MARSHALL?- It started as a "What do you think?"
Former Southwest Minnesota State University librarian John Bowden bounced the idea of a Senior College off history professor Lloyd Petersen more than 10 years ago.
"John came into my office and said, 'What do you think about having classes for those 50 and older - no tests, no grades?' I thought I had died and gone to heaven," Petersen said.
Photo by Karin Elton
The Senior College Singers, directed by Helen Pedersen, sang classical, pop and spiritual songs Monday afternoon at SMSU as part of the 10th anniversary celebration of the Senior College program. The singers learned the songs during the recent spring session of Senior College.
Petersen told a room of about 90 people - students and instructors - about the beginnings of the Senior College program at SMSU on Monday afternoon.
Bowden presented the idea to Assistant to Dean of Distance Learning Betty Roers to implement. He suggested she visit a program at the University of Minnesota-Duluth to get an understanding of how Senior College would work.
After a planning meeting took place and community leaders assembled to gauge interest in the idea, it was evident that area residents had an interest in lifelong learning. In three short months the program was structured, an advisory committee was organized and the program was publicized, Roers said.
"It has steadily grown each year and draws seniors from a roughly 60-mile radius," Roers said.
"This program is a model for all the rest of the state," Bowden said.

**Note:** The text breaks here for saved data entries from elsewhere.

DFT results

Formula; Space group; Case; Functional; Remark; Result
the gas-phase abstraction Ir(acac)(CO)2 + CH3 → Ir(CH3C(O)CHC(CH2)O)(CO)2 + CH4; -; acac: acetylacetonate; ωB97X-D3(BJ); -; "net atomic charge of Ir in the first product by Hirshfeld partitioning 0.09 e; length of the new carbon–hydrogen bond in the second reaction product 1.10 Å; MBO of the newly formed C–H bond in product 2 1.00; Hirshfeld charge on C in the second product -0.17 e"
bare Ru(0001); -; "surface Ru atom (bonded to 9 Ru, and to S of the adsorbate; level with the adsorbate-free surface's top heavy atom) beside reacted MeSO3H (split into CH3O2S (on Ru) and OH (on Ru)), coverage 0.99 per nm²"; r²SCAN on r²SCAN+rVV10 geometries; other products may be lower; "Ru Bader charge (ground state) -0.01 e; Bader charge on core-ionised Ru, counting the hole's positive charge -0.29 e"
Hf2Si; I4/mcm; Si-rich by 0.2 at.%; r²SCAN + transition-state theory with r²SCAN vibrations; "this method missed its lab check on diffusion in compounds; a lower path may exist"; "activation energy for net-transport (non-tracer) diffusion of Si along the c axis at 300 °C 3.36 eV; log10 of the mass-transport (non-tracer) diffusion coefficient of Si along the c axis in cm²/s at 100 °C -47.9; log10 of the mass-transport (non-tracer) diffusion coefficient of Si along the c axis in cm²/s at 300 °C -32.1; log10 of the mass-transport (non-tracer) diffusion coefficient of Si along the c axis in cm²/s at 400 °C -27.7; pre-exponential factor of the net-transport (non-tracer) diffusion coefficient of Si along the c axis 0.003 cm²/s; activation volume for net-transport (non-tracer) diffusion of Si along the c axis 0.26 atomic volumes"
monoclinic Ga2O3; -; S at the O position next to F at the O position, charge +1, on the O site with 3 Ga at 1.84 to 1.94 Å, atom: Ga with 3 O at 1.81 to 1.83 Å and 1 F at 1.95 Å, 1.9 Å from the defect; DFT (r2SCAN); -; "net Bader charge on Ga in the ground state 1.93 e; Ga Bader charge variation ΔQ with respect to the perfect lattice 0.02 e"
Si-doped m-HfO2 (P21/c), 18.8 cat% Si; -; stress-free, Hf26Si6O64 SQS supercell, one configuration; r²SCAN+rVV10; the monoclinic phase is strongly distorted; "mean static k value at fixed strain 19.0; minimum principal static dielectric constant (clamped, constant strain) 15.7; intermediate principal static κ at fixed strain 19.3; highest principal static relative permittivity at constant strain 21.8"
amorphous InGaZnO_x (In/Ga/Zn molar ratio 2/1/1); -; "O atom (bonded to 2 Ga and 1 Zn; 2.68 Å from the defect) at interstitial H (charge +1; as a hydroxyl; nearest metals Ga at 2.4 Å, In at 2.5 Å, Zn at 2.6 Å, In at 2.6 Å and Zn at 3.0 Å)"; DFT (r2SCAN); "not checked against measurements; a learned potential made the glass; without the cell's charged background, about 0.2 eV higher per unit of positive charge; with the core hole its sign may differ"; "initial-state chemical shift of the O 1s binding energy from its mean in the defect-free film 0.17 eV; O 1s BE shift (initial state only, same atom, defective minus pristine) -0.19 eV"
isolated neutral He–I atom pair; -; lowest-energy state found, separate α and β spatial orbitals; scalar-relativistic r²SCAN; -; "net number of unpaired electrons at 2.4 Å 1; net number of unpaired electrons at 2.6 Å 1; net number of unpaired electrons at 2.8 Å 1; net number of unpaired electrons at 3 Å 1"
Cu (110), bare; -; aniline adsorbed, lateral cell area 1.08 nm², under 10 Pa of gas; transition-state theory on rev-vdW-DF2//r²SCAN+rVV10; this method missed its lab check on desorption; base-10 logarithm of the equilibrium fractional coverage of the intact adsorbate at 250 °C, without reactions -2.6
one H sitting in an O vacancy of amorphous In-Ga oxide having In:Ga = 1:2; -; mean over sites, Fermi level at the conduction band minimum, against ½O2 and ½H2; HSE06 (relaxed in HSE06); "a learned potential made the glass; not checked against measurements"; formation energy in charge state +1 3.46 eV
AlHCl2 adsorbed on the (100) facet of RuAl with Al as the terminating layer; -; -; RPBE//rev-vdW-DF2; the same calculation in rev-vdW-DF2 missed its lab check on binding energies; "ΔG_ads (harmonic approximation, 200 °C, 10 Pa) -0.48 eV; ΔG_ads (harmonic approximation, 300 °C, 10 Pa) -0.21 eV; ΔG_ads (harmonic approximation, 400 °C, 10 Pa) 0.06 eV"
B in place of Al paired with O in place of N at the 180° domain wall on (10-10) in wurtzite AlN; -; the zigzag inversion boundary IDB*, charge +1, defect at (0.333, 0.667, 0) and (0.333, 0.667, -0.5) of the non-polar parent's cell, one defect per 93 Å² of wall, wall moving held flat; r²SCAN on r²SCAN+rVV10 geometries; "not checked against measurements; uncorrected for its images' field, which can attract the wall"; "energy barrier for the domain wall to step through the defect in the easier direction 2.073 eV; energy barrier for the domain wall to step through the defect in the harder direction 2.341 eV; highest overall energy barrier for domain-wall motion past the defect in the easier direction 3.110 eV; maximum cumulative energy rise as the domain wall passes the defect, harder direction 3.743 eV"
In2O3 in the amorphous phase; -; In atom (bonded to 6 O at 2.11 to 2.29 Å), defect-free, melt-quenched sample 1; LAK on r²SCAN geometries; "such values missed their lab check, which had only other elements; a learned potential made the glass; the sign means little, as η is near 1"; quadrupole coupling constant C_Q of ¹¹⁵In 133 MHz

Roers, who is now Senior College coordinator, said one of the highlights for her during the past 10 years was when Alexandria Technical College representatives asked her questions on how to get a senior college program started and how to fund it.
"I think it's a real compliment that they modeled their program after ours," she said.
Petersen said it is thanks to the "dynamic duo" of Bowden and Roers that the program has been so successful.
Petersen, who has offered a class every session during the past 10 years, said the instructors learn along with the students.
"It's not a one-way street," he said. "It takes teamwork - all of us working together. We learn from one another. You folks are an inspiration."